-- Text passage follows --

Market Overview

Scorpio Slowly Begins Separating Its Conjoined Twins

Scorpio Slowly Begins Separating Its Conjoined Twins

Separating conjoined twins is a delicate operation that is fraught with risk but promises great rewards. The Scorpio family of companies is not yet ready for the full procedure on its conjoined sisters, but it's taking the first step toward the operating table.

If you owned the stock of Scorpio Bulkers (NYSE: SALT) as of Oct. 9, 2018, you were suddenly told you had adopted ownership in related-party Scorpio Tankers (NYSE: STNG). On that evening, Scorpio Bulkers bought an 11% stake in Scorpio Tankers for $100 million in cash.

You may have wanted to invest in the transport of coal and grain, but whether you liked it or not, you were now invested in the carriage of diesel and gasoline as well. As is common with public shipping companies, the original segment mix can evolve and diversify.

You may have been initially upset about the Scorpio family change, but it turned out to be a very good move: During the first nine months of this year, Scorpio Bulkers received a non-cash gain of $68.6 million and a cash dividend of $1.6 million from its stake in Scorpio Tankers.

On Oct. 23, the Scorpio family began separating its siblings through a special dividend for Scorpio Bulkers shareholders, causing that stock price to jump 14% in the first hour of trading.

The dry bulk company also reported quarterly results, which were a sideshow to the main event. Scorpio Bulkers reported a net loss of $1.9 million for the third quarter of 2019 versus a net loss of $354,000 in the third quarter of 2018. The adjusted net loss in the most recent period was $2.1 million or $0.03 per share, better than the analyst consensus forecast for a loss of $0.05 per share.

-- Text passage concluded --

**Problem details**:
Answer these from the article on Scorpio Bulkers and Scorpio Tankers.
(a) How much cash did Scorpio Bulkers pay for its 11% stake in Scorpio Tankers?
(b) By what percentage did the Scorpio Bulkers stock price jump in the first hour of trading after the special dividend?
(c) What adjusted net loss per share did the analyst consensus forecast?

-- Available data follows --

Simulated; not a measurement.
{"formula": "Ba3Bi2(PO4)4", "space_group": "C2/c", "property": "band gap", "method": {"name": "HSE06, without phonons or spin–orbit coupling, but for the values that name the coupling", "program": "dft", "known_error": "In our tests on 56 compounds of Tl, Pb or Bi, HSE06 without spin–orbit coupling missed the measured gap by 0.5 eV on average, and was usually too wide."}, "notes": ["The change that spin–orbit coupling makes to the gap is from HSE06 made self-consistent with it.", "HSE06's band edges weren't searched for again with the coupling, so its gap with that may really be narrower.", "In our tests on 16 gaps under 4 eV, HSE06 with the coupling was 0.2 eV narrower than measured on average, and it can be 1 eV narrower in an ionic crystal.", "Coordinates of k are in the reciprocal axes of the conventional cell."], "caution": "The crystal's structure or ground state is in some doubt; see the notes after the results.", "structure": {"cell": {"a": 20.474, "b": 8.804, "c": 8.739, "beta": 109.99}, "sites": [["Ba", "4e", 0, 0.0548, 0.25], ["Ba", "8f", 0.2166, 0.0622, 0.7744], ["Bi", "8f", 0.0812, 0.4418, 0.6843], ["P", "8f", 0.1112, 0.2127, 0.9876], ["P", "8f", 0.1447, 0.3061, 0.4508], ["O", "8f", 0.0651, 0.319, 0.4031], ["O", "8f", 0.0737, 0.0889, 0.0467], ["O", "8f", 0.0795, 0.3736, -0.0034], ["O", "8f", 0.0949, 0.1934, 0.7987], ["O", "8f", 0.1695, 0.4263, 0.3517], ["O", "8f", 0.1733, 0.358, 0.6347], ["O", "8f", 0.1708, 0.1485, 0.4386], ["O", "8f", 0.1896, 0.2079, 0.0731]], "relaxed_in": "r²SCAN", "starting_structure": "a measured one from the Crystallography Open Database"}, "values": {"band_gap_eV": 5.54, "gap_type": "direct", "valence_top_at": "Γ", "conduction_bottom_at": "Γ", "least_direct_gap_eV": 5.54, "band_gap_with_spin_orbit_eV": 4.75, "least_direct_gap_with_spin_orbit_eV": 4.75}, "ground_state": {"method": "r²SCAN", "program": "dft", "energy_above_hull_meV_per_atom": 0, "band_gap_eV": 4.54, "band_gap_with_spin_orbit_eV": 3.76, "magnetic_order": "none"}, "notes_on_the_results": {"notes": ["The valence bands are as high at a point near k = (0.09, 0, 0.39), to within 0.01 eV.", "The conduction bands are as low at the zone-boundary point k = (1, 0, 0), to within 0.01 eV.", "The remaining notes are on the crystal's structure and ground state.", "The ground state's band edges weren't searched for again with spin–orbit coupling, so its gap with that may be too wide."]}, "run_times": {"this_property": ["HSE06 single point with band energies, 2 runs (50 atoms): 36 s (6 k-points, bands at 2 k-points) and 81 s (9 k-points, bands at 6 k-points) on 16 vCPUs (AMD EPYC).", "HSE06+SOC single point with band energies (50 atoms, 6 k-points, bands at 2 k-points): 8.6 min on 32 vCPUs (Intel Xeon).", "Together these used 5.1 vCPU-hours."]}}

-- Available data concluded --

**Solution to the problem**:
(a) $100 million
(b) 14%
(c) $0.05 per share